Digital natives don’t like working from home and prefer not to bring their own device, according to research conducted by the Australian Tax Office with its own workforce.
“The research we did really strongly suggests it is important to co-design with your workforce in order to be sure that the assumptions you are making about their needs and requirements are not just assumptions, that they are actually reflecting the needs of the workforce,” ATO People deputy commissioner Jacqueline Curtis told the Australia and New Zealand School of Government conference earlier this month.
Describing herself as a ‘digital stranger’ — a category that includes most people born before 1980 — Curtis revealed that 75% of the 18,500-strong ATO workforce is also a digital stranger. Perhaps problematically, this includes most of the agency’s leadership, “and we are making the decisions about the technology, capability, development, and processes and procedures that are going to be in place for the generation that’s coming through.”
She offered a quick guide to telling whether you are a digital stranger: “think about the way you use technology. Do you print your emails out? Do you tend to print a document and then edit it and then do it on the computer and send it back? Do you bring people into your office or around your workspace to share a website with them rather than sending them the URL? Do you call someone and say ‘did you get my email’? A digital native would never do that!”
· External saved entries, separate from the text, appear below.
Relaxed structures: I41/amd YPO4(110) on I41/amd YVO4(110)

1 cell of YPO4(110) on 1 of YVO4(110), with [1-1-1] along [1-1-1]; the film is strained by +4.3% and +3.5% in the plane and −5.0% along its normal. The learned potential PET-MAD placed the film on the substrate, for up to three pairs of terminations. DFT then relaxed up to 6 Å on each side of the interface, with the rest of the substrate held and the rest of the film rigid, and the same atoms of each slab alone.

The interface (64 O, 8 P, 8 V and 16 Y atoms), relaxed in r2SCAN+rVV10:
96
Lattice="5.9249 0 0 -2.5927 5.3275 0 0 0 51.2" pbc="T T F"
O 4.615 1.211 6.587
O -1.274 4.115 6.578
V -1.297 2.665 7.449
Y 2.96 0.001 7.678
O 3.195 2.297 8.4
O 0.129 3.033 8.409
O 1.379 0.421 9.17
O 1.947 4.912 9.176
Y 1.666 2.664 10.034
V 0 0.001 10.087
O -0.196 1.411 11.008
O 3.533 3.914 11.002
O 2.764 1.415 11.655
O 0.569 3.912 11.657
V 2.962 0 12.587
Y -1.296 2.664 12.587
O 4.33 0.435 13.516
O -0.998 4.892 13.516
O 0.298 2.228 14.17
O 3.034 3.099 14.17
Y 0 0 15.099
V 1.666 2.664 15.099
O 1.873 1.244 16.028
O 1.459 4.084 16.028
O 4.836 1.244 16.682
O -1.504 4.084 16.682
Y 2.962 0 17.61
V -1.296 2.664 17.61
O 3.261 2.228 18.539
O 0.071 3.099 18.539
O 1.368 0.435 19.193
O 1.964 4.892 19.193
V 0 0 20.122
Y 1.666 2.664 20.122
O -0.207 1.417 21.048
O 3.539 3.91 21.047
O 2.755 1.412 21.713
O 0.577 3.915 21.713
V 2.963 0 22.646
Y -1.296 2.663 22.626
O 4.333 0.434 23.569
O -1.001 4.892 23.569
O 0.316 2.241 24.195
O 3.016 3.085 24.194
V 1.666 2.663 25.129
Y -2.592 5.327 25.172
O 1.855 1.222 26.043
O 1.478 4.104 26.043
O 4.844 1.391 26.681
O -1.511 3.934 26.681
P -1.296 2.663 27.526
Y 0.37 5.327 27.577
O 3.384 2.282 28.377
O -0.052 3.044 28.377
O 1.239 0.379 29.029
O 2.095 4.947 29.029
Y 1.666 2.663 29.858
P -2.592 5.326 29.872
O -0.201 1.282 30.716
O 3.534 4.043 30.715
O 2.762 1.282 31.325
O 0.57 4.045 31.325
Y 4.629 2.662 32.17
P 0.369 5.327 32.17
O 4.207 0.375 33.008
O -0.875 4.95 33.008
O 0.423 2.288 33.637
O 2.912 3.039 33.635
Y 0.001 0.001 34.475
P 1.668 2.662 34.475
O 1.876 1.377 35.31
O 1.463 3.946 35.314
O 4.835 1.379 35.94
O -1.502 3.947 35.94
P 4.628 2.663 36.779
Y 0.37 5.325 36.78
O 3.384 2.287 37.617
O -0.051 3.038 37.617
O 1.246 0.376 38.244
O 2.089 4.952 38.246
Y 1.667 2.665 39.084
P -2.59 5.326 39.084
O -0.195 1.279 39.931
O 3.532 4.043 39.928
O 2.766 1.278 40.548
O 0.569 4.048 40.549
P 2.963 0 41.392
Y 4.629 2.661 41.407
O 4.216 0.368 42.229
O -0.884 4.958 42.229
O 0.374 2.374 42.918
O 2.959 2.95 42.917
Y -2.592 5.327 43.611
P 1.667 2.662 43.811
O 1.687 1.347 44.596
O 1.647 3.975 44.598

The strained slab of I41/amd YPO4(110) alone (32 O, 8 P and 8 Y atoms), relaxed in r2SCAN+rVV10:
48
Lattice="5.9249 0 0 -2.5927 5.3275 0 0 0 32" pbc="T T F"
O 4.638 1.348 7.046
O -1.301 3.973 7.045
P -1.295 2.661 7.836
Y 0.37 5.324 8.009
O 3.335 2.386 8.724
O -0.002 2.938 8.726
O 1.256 0.363 9.402
O 2.078 4.96 9.403
Y 1.667 2.662 10.23
P -2.592 5.325 10.241
O -0.197 1.275 11.085
O 3.532 4.047 11.084
O 2.766 1.279 11.697
O 0.568 4.045 11.696
Y -1.295 2.66 12.544
P 0.37 5.326 12.544
O 4.208 0.374 13.382
O -0.874 4.949 13.382
O 0.424 2.287 14.01
O 2.913 3.038 14.009
Y 0.002 0 14.849
P 1.669 2.661 14.849
O 1.877 1.376 15.684
O 1.464 3.945 15.688
O 4.835 1.379 16.314
O -1.501 3.946 16.314
P -1.296 2.662 17.153
Y 0.371 5.324 17.153
O 3.384 2.285 17.991
O -0.05 3.037 17.991
O 1.247 0.374 18.618
O 2.09 4.951 18.619
Y 1.668 2.664 19.458
P -2.589 5.325 19.458
O -0.194 1.278 20.304
O 3.533 4.042 20.302
O 2.767 1.276 20.922
O 0.57 4.047 20.923
Y -1.295 2.66 21.78
P 0.371 5.326 21.766
O 4.217 0.367 22.603
O -0.883 4.957 22.603
O 0.375 2.373 23.292
O 2.96 2.949 23.291
Y -2.591 5.326 23.985
P 1.669 2.661 24.185
O 1.688 1.346 24.97
O 1.648 3.974 24.971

Digital strangers “do embrace the digital world,” said Curtis, “but unlike digital natives, it’s not natural to them. They’ve had to learn to do this. They’ve had to learn to speak digital and it’s their second language.”
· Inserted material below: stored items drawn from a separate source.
Relaxed structures: Hf6VCN6

The amount of W in Hf6VCN6 was varied, by putting it in place of one Hf atom (site 3 of 3) in cells of 28 and 14 atoms. In each cell the atoms and the lattice relaxed.

Hf6VCN6 (I4/mmm), relaxed in r2SCAN+SOC (our DFT code):
{"group": "I4/mmm", "cell": {"a": 3.16, "c": 31.785}, "sites": [["C", "2a", 0, 0, 0], ["Hf", "4e", 0, 0, 0.0671], ["Hf", "4e", 0, 0, 0.2144], ["Hf", "4e", 0, 0, 0.3575], ["N", "4e", 0, 0, 0.1418], ["N", "4e", 0, 0, 0.2862], ["N", "4e", 0, 0, 0.4288], ["V", "2b", 0, 0, 0.5]]}

Hf6VCN6 (I4/mmm), relaxed in optB88-vdW (CP2K):
{"group": "I4/mmm", "cell": {"a": 3.163, "c": 31.793}, "sites": [["C", "2a", 0, 0, 0], ["Hf", "4e", 0, 0, 0.0674], ["Hf", "4e", 0, 0, 0.2143], ["Hf", "4e", 0, 0, 0.3575], ["N", "4e", 0, 0, 0.1418], ["N", "4e", 0, 0, 0.286], ["N", "4e", 0, 0, 0.4288], ["V", "2b", 0, 0, 0.5]]}

W substituting for Hf (site 3 of 3) in Hf6VCN6 (I4/mmm), 8.33% W, relaxed in r2SCAN (our DFT code):
28
Lattice="-3.1488 3.1488 0 -3.1579 -3.1579 0 -1.579 -1.579 15.8467" pbc="T T T"
Hf -3.158 -3.158 2.109
Hf -3.153 -0.005 2.11
N -4.732 -1.584 2.242
N -1.579 -1.579 2.239
N -3.158 -3.158 4.496
Hf -4.732 -1.584 4.522
Hf -1.579 -1.579 4.513
N -3.153 -0.005 4.464
Hf -3.158 -3.158 6.81
N -4.732 -1.584 6.768
N -1.579 -1.579 6.768
Hf -3.153 -0.005 6.784
Hf -4.732 -1.584 9.029
N -3.158 -3.158 9.088
Hf -1.579 -1.579 9.055
N -3.153 -0.005 9.097
N -4.732 -1.584 11.318
Hf -3.158 -3.158 11.355
N -1.579 -1.579 11.362
Hf -3.153 -0.005 11.379
N -3.158 -3.158 13.605
N -3.153 -0.005 13.587
Hf -1.579 -1.579 13.715
W -4.732 -1.584 13.877
V -3.158 -3.158 15.802
C -4.732 -1.584 15.826
C -1.579 -1.579 15.833
V -3.153 -0.005 15.795

W substituting for Hf (site 3 of 3) in Hf6VCN6 (I4/mmm), 8.33% W, relaxed in PBEsol (our DFT code):
28
Lattice="-3.1367 3.1367 0 -3.1421 -3.1421 0 -1.571 -1.571 15.6661" pbc="T T T"
Hf -3.142 -3.142 2.115
Hf -3.139 -0.003 2.097
N -4.71 -1.574 2.174
N -1.571 -1.571 2.172
N -3.142 -3.142 4.438
Hf -4.71 -1.574 4.448
Hf -1.571 -1.571 4.445
N -3.139 -0.003 4.416
Hf -3.142 -3.142 6.713
N -4.71 -1.574 6.701
N -1.571 -1.571 6.704
Hf -3.139 -0.003 6.703
N -3.142 -3.142 8.98
Hf -4.71 -1.574 8.96
Hf -1.571 -1.571 8.974
N -3.139 -0.003 8.981
N -4.71 -1.574 11.224
N -1.571 -1.571 11.24
Hf -3.142 -3.142 11.25
Hf -3.139 -0.003 11.255
N -3.142 -3.142 13.489
Hf -1.571 -1.571 13.533
N -3.139 -0.003 13.493
W -4.71 -1.574 13.637
V -3.142 -3.142 15.622
C -4.71 -1.574 15.619
V -3.139 -0.003 15.624
C -1.571 -1.571 15.653

W substituting for Hf (site 3 of 3) in Hf6VCN6 (I4/mmm), 8.33% W, relaxed in r2SCAN+SOC (our DFT code):
28
Lattice="-3.1486 3.1486 0 -3.1566 -3.1566 0 -1.5783 -1.5783 15.8357" pbc="T T T"
Hf -3.157 -3.157 2.107
Hf -3.153 -0.004 2.107
N -4.731 -1.582 2.242
N -1.578 -1.578 2.239
N -3.157 -3.157 4.493
Hf -4.731 -1.582 4.52
Hf -1.578 -1.578 4.51
N -3.153 -0.004 4.462
Hf -3.157 -3.157 6.809
N -4.731 -1.582 6.762
N -1.578 -1.578 6.76
Hf -3.153 -0.004 6.783
Hf -4.731 -1.582 9.02
Hf -1.578 -1.578 9.046
N -3.157 -3.157 9.085
N -3.153 -0.004 9.094
Hf -3.157 -3.157 11.347
N -4.731 -1.582 11.31
N -1.578 -1.578 11.353
Hf -3.153 -0.004 11.37
N -3.157 -3.157 13.594
N -3.153 -0.004 13.579
Hf -1.578 -1.578 13.705
W -4.731 -1.582 13.862
V -3.157 -3.157 15.791
C -4.731 -1.582 15.814
C -1.578 -1.578 15.822
V -3.153 -0.004 15.782

W substituting for Hf (site 3 of 3) in Hf6VCN6 (I4/mmm), 16.7% W, relaxed in r2SCAN (our DFT code):
14
Lattice="0 -3.1421 0 -3.1421 0 0 1.571 -1.571 -15.7891" pbc="T T T"
Hf -1.571 -1.571 -13.704
N 0 -3.142 -13.589
N -1.571 -1.571 -11.354
Hf 0 -3.142 -11.291
N 0 -3.142 -9.008
Hf -1.571 -1.571 -9.042
Hf 0 -3.142 -6.729
N -1.571 -1.571 -6.741
N 0 -3.142 -4.439
Hf -1.571 -1.571 -4.436
N -1.571 -1.571 -2.212
W 0 -3.142 -2.023
V -1.571 -1.571 -0.118
C 0 -3.142 -0.047

W substituting for Hf (site 3 of 3) in Hf6VCN6 (I4/mmm), 16.7% W, relaxed in PBEsol (our DFT code):
14
Lattice="0 -3.1297 0 -3.1297 0 0 1.5648 -1.5648 -15.6059" pbc="T T T"
N 0 -3.13 -13.464
Hf -1.565 -1.565 -13.534
Hf 0 -3.13 -11.183
N -1.565 -1.565 -11.213
N 0 -3.13 -8.919
Hf -1.565 -1.565 -8.929
Hf 0 -3.13 -6.651
N -1.565 -1.565 -6.644
N 0 -3.13 -4.397
Hf -1.565 -1.565 -4.351
W 0 -3.13 -2.057
N -1.565 -1.565 -2.143
C 0 -3.13 -0.062
V -1.565 -1.565 -0.089

W substituting for Hf (site 3 of 3) in Hf6VCN6 (I4/mmm), 16.7% W, relaxed in r2SCAN+SOC (our DFT code):
14
Lattice="0 -3.1409 0 -3.1409 0 0 1.5705 -1.5705 -15.7852" pbc="T T T"
Hf -1.57 -1.57 -13.7
N 0 -3.141 -13.584
N -1.57 -1.57 -11.351
Hf 0 -3.141 -11.287
N 0 -3.141 -9.007
Hf -1.57 -1.57 -9.039
Hf 0 -3.141 -6.73
N -1.57 -1.57 -6.739
N 0 -3.141 -4.438
Hf -1.57 -1.57 -4.437
N -1.57 -1.57 -2.215
W 0 -3.141 -2.023
V -1.57 -1.57 -0.116
C 0 -3.141 -0.045

W substituting for Hf (site 3 of 3) in Hf6VCN6 (I4/mmm), 16.7% W, relaxed in HSE06 (our DFT code):
14
Lattice="0 -3.129 0 -3.129 0 0 1.5645 -1.5645 -15.9252" pbc="T T T"
Hf -1.564 -1.564 -13.811
N 0 -3.129 -13.671
Hf 0 -3.129 -11.383
N -1.564 -1.564 -11.449
N 0 -3.129 -9.118
Hf -1.564 -1.564 -9.121
Hf 0 -3.129 -6.838
N -1.564 -1.564 -6.808
N 0 -3.129 -4.551
Hf -1.564 -1.564 -4.496
N -1.564 -1.564 -2.29
W 0 -3.129 -1.926
V -1.564 -1.564 -0.082
C 0 -3.129 -0.007

W substituting for Hf (site 3 of 3) in Hf6VCN6 (I4/mmm), 16.7% W, relaxed in optB88-vdW (CP2K):
14
Lattice="0 -3.1481 0 -3.1481 0 0 1.574 -1.574 -15.7589" pbc="T T T"
Hf -1.574 -1.574 -13.669
N 0 -3.148 -13.568
Hf 0 -3.148 -11.278
N -1.574 -1.574 -11.326
N 0 -3.148 -9.002
Hf -1.574 -1.574 -9.019
Hf 0 -3.148 -6.721
N -1.574 -1.574 -6.719
N 0 -3.148 -4.442
Hf -1.574 -1.574 -4.415
N -1.574 -1.574 -2.199
W 0 -3.148 -2.047
C 0 -3.148 -0.052
V -1.574 -1.574 -0.098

The research tested some of the assumptions the ATO leadership had been working with around decisions on investing in technology, she explained.
“This is what was really surprising to me. Digital natives are not necessarily embracing the ideas and concepts of technology that we as senior staff and digital strangers think they will. When we asked them about their own device and bringing their own device, many of them said to us, ‘work is work and personal is personal. We don’t want one device for both work and personal.’
“They also said they didn’t want to be expected to work outside of their work hours. They said they want to be able to check their email occasionally, but they don’t want to be expected to work 24/7,” said Curtis.
“Digital strangers, on the other hand, said they were really happy to use digital devices and they think it’s really useful to them and helps them when they’re claiming their tax deductions, all sorts of useful things that help them in their life. So there’s a different mindset we need to think about when we’re thinking about these two groups of people.
They also discovered that older workers tend to be more positive about the idea of working from home.
“The other thing that digital strangers said was that it was much more helpful for them managing and juggling their lives whereas digital natives felt that they wanted to come to work. They wanted structure, they wanted oversight and they wanted confidence that there would be somebody there to help them in the workplace. They also said they liked the social interaction that they got from work.”
The unexpected findings of the research emphasised the importance of asking your workforce what they think, rather than assuming.
“Collaboration and co-design is critical if we’re going to get this right. If we’re going to provide our workforce with the tools and experiences they need to grow, we need to think of not digital natives and digital strangers, but a whole continuum from the very young who will be immersed in technology from a very young age, right through to the older generations where we will see people like my mother, scary as it may be, in the workforce. And the whole range of skills, capabilities and requirements that they will have to be able to drive the changes we are saying we need to deliver better outcomes for our citizens,” she said.